» **THE TASK**
Among the records that follow, set down only the lines from the one containing "(r2SCAN) & 11.6 \\" to the one containing "Ge6Si5Sn in Pm, neutral", both included, exactly.

» **INFORMATION SUPPLIED**
Simulation summary

Task: estimate the OFR2 result for hexagonal ScSb (space group P6₃/mmc, hexagonal) (remark: doubtful).
Answer: near-Fermi-level density of states (DOS, window half-width ≈ 0.4 eV) 0.196 states/eV per atom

Crystal & Space group & System & experiment & Method & Mean atomic volume [Å3/atom] \\
\hline
EuLiTeF & No. 129 & - & - & hybrid DFT (HSE06) & 22.0 \\
Al$_{3}$Ga$_{4}$N$_{4}$As$_{3}$ & No. 44 & - & - & DFT-PBEsol & 15.4 \\
Ti$_{3}$CoPt$_{2}$Si$_{3}$ & No. 156 & - & - & DFT-PBEsol & 16.0 \\
MoRh$_{6}$Ga & No. 123 & +1.2% [100] uniaxial strain & - & DFT (r2SCAN) & 14.0 \\
Al$_{8}$C$_{2}$S$_{7}$O & No. 8 & (010) biaxial strain, ε = -1.5% & - & DFT (r2SCAN) & 18.2 \\
Cs$_{2}$NbBr$_{2}$I$_{4}$ & No. 139 & - & - & vdW-DF3-opt2 & 38.6 \\
HgCl$_{2}$ & No. 62 & (100) biaxial strain, ε = +1.5% & unstrained HgCl2 (Pnma): volume 27.37 Å³/atom (diffraction) & HSE06+D3 & 30.0 \\
Ca$_{2}$CeIr & No. 63 & - & - & SevenNet-0 (machine-learned potential) & 30.6 \\
Pb$_{2}$Bi$_{2}$S$_{5}$ & No. 156 & ordering with P3m1 symmetry, 36% of pairs unlike & - & rev-vdW-DF2 & 26.4 \\
α-MnMoO4-type CrVO$_{4}$ & No. 12 & 1.5 GPa & CrVO4 (C2/m) at ambient pressure: volume 11.66 Å³/atom (293 K, diffraction) & DFT (r2SCAN) & 11.6 \\
Hf$_{5}$NbC$_{3}$ & No. 157 & - & - & DFT (r2SCAN) & 16.0 \\
Ge$_{2}$H$_{6}$O$_{2}$S & No. 63 & - & - & r2SCAN+D3(BJ)-ATM & 14.1 \\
Mg4GeSiO8 in P3m1, neutral O vacancy (site 1 of 4), 28-atom cell
functional: r2SCAN meta-GGA
maximum host-atom displacement: 0.216 Å

Ge6Si5Sn in Pm, neutral interstitial germanium, 24-atom supercell
functional: DFT (PBE)
maximum host-atom displacement: 0.289 Å

I2MgO6 in P3, neutral interstitial iodine, 27-atom supercell
functional: PBE+D3(BJ)
maximum host-atom displacement: 2.160 Å

Pb2HfTiO6 in I4mm, neutral O vacancy (next to 1 Hf), 30-atom cell
functional: DFT (PBE)
maximum host-atom displacement: 0.481 Å

Ba2FeNbO6 in Amm2, neutral interstitial niobium, 30-atom supercell
functional: DFT (PBE)
remark: not the ground state
maximum host-atom displacement: 2.957 Å

1T-PtSe2, neutral fluorine interstitial, 27-atom supercell
functional: PBE+D3(BJ)
maximum host-atom displacement: 0.178 Å

ordered Si0.5Ge0.5 in Pmma, neutral fluorine interstitial, in-plane biaxial strain of +3%, (010) orientation (pseudocubic {110}), 32-atom simulation cell
functional: DFT (PBEsol)
maximum host-atom displacement: 0.604 Å

C3Ge2Si3Sn2 in P3m1, neutral silicon-site vacancy (site 3 of 3), 30-atom supercell
functional: r2SCAN meta-GGA
maximum host-atom displacement: 0.997 Å

andalusite (Al2O5Si), neutral interstitial oxygen, 32-atom supercell
functional: DFT (PBE)
maximum host-atom displacement: 0.294 Å

ordered W0.5Mo0.5S1.5Te0.5 in P3m1, neutral interstitial sulfur, 36-atom supercell
functional: PBE+D3(BJ)
remark: doubtful: the cells may differ in a second way, such as a distortion that only some of them made, so their differences needn't come from the stated change
maximum host-atom displacement: 1.440 Å

ordered Sc0.4In0.4Ga0.2N in R3m, neutral oxygen interstitial, 30-atom supercell
functional: DFT-LDA
maximum host-atom displacement: 0.576 Å

Cd4Hg2SSe5 in Cm, neutral interstitial sulfur, 36-atom supercell
functional: r2SCAN meta-GGA
maximum host-atom displacement: 1.250 Å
Calculated properties

When a (11-20)-oriented surface of Sc₄C₂SbTe (P-6m2) (5.2 Å thick) is calculated with TM (remark: doubtful: it includes the strain energy of another functional's geometry), the surface formation energy is 1.6 J/m2.
We ran vdW-DF on a (11-20)-oriented surface of CdInPSe (R3m) (4.2 Å thick) (remark: doubtful: it includes the strain energy of another functional's geometry) and found that its surface formation energy is 0.4 J/m2.
When a (100)-oriented surface of NbMoGe₄ (C2/m) (12.5 Å thick) is calculated with HSE06 hybrid DFT (remark: doubtful: it includes the strain energy of another functional's geometry), the surface formation energy is 1.5 J/m2.
We ran optPBE-vdW on ordered PbS₀.₂₅Se₀.₅Te₀.₂₅ (P4/mmm) (remark: doubtful: the gap is so narrow that the bands may be inverted) and found that its orientationally averaged effective hole mass (harmonic average) is 0.142 mₑ.
When W3IrPtAl3 (P3) is calculated with GGA-PBEsol, the atomic volume is 15 Å3/atom.
We ran HSE06 hybrid DFT on a (100)-oriented surface of CsCdAs (P4/nmm) (13.8 Å thick) and found that its computed band gap Eg is 0.8 eV.
When a neutral P vacancy in Pa3P4 (I-43d) (28-atom cell, Pa-rich) is calculated with MACE-MPA-0 (machine-learned potential), the formation energy E_f is 0.7 eV.
When MgAg₈Sn₂ (C2/m) is calculated with SevenNet-l3i5 (machine-learned potential), the atomic volume is 19 Å3/atom.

Computed values

LaNiPdSn2 in P4/nmm / DFT (r2SCAN) / bulk modulus 101 GPa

Computed values

* *MoO<sub>2</sub>Br<sub>2</sub> → *MoOBr<sub>2</sub> + *O over Mo(111): rev-vdW-DF2 (remark: it probably has a faster way to split) d(Mo–O) at the transition state for the bond being cleaved 2.72 Å, ν‡ (magnitude of the imaginary frequency, fixed slab) 145 cm^-1, q<sub>Bader</sub>(ads) at the TS -2.24 e, ΔE<sub>ZPE</sub>‡ for the forward reaction -0.02 eV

» **ANSWER BOX**
α-MnMoO4-type CrVO$_{4}$ & No. 12 & 1.5 GPa & CrVO4 (C2/m) at ambient pressure: volume 11.66 Å³/atom (293 K, diffraction) & DFT (r2SCAN) & 11.6 \\
Hf$_{5}$NbC$_{3}$ & No. 157 & - & - & DFT (r2SCAN) & 16.0 \\
Ge$_{2}$H$_{6}$O$_{2}$S & No. 63 & - & - & r2SCAN+D3(BJ)-ATM & 14.1 \\
Mg4GeSiO8 in P3m1, neutral O vacancy (site 1 of 4), 28-atom cell
functional: r2SCAN meta-GGA
maximum host-atom displacement: 0.216 Å

Ge6Si5Sn in Pm, neutral interstitial germanium, 24-atom supercell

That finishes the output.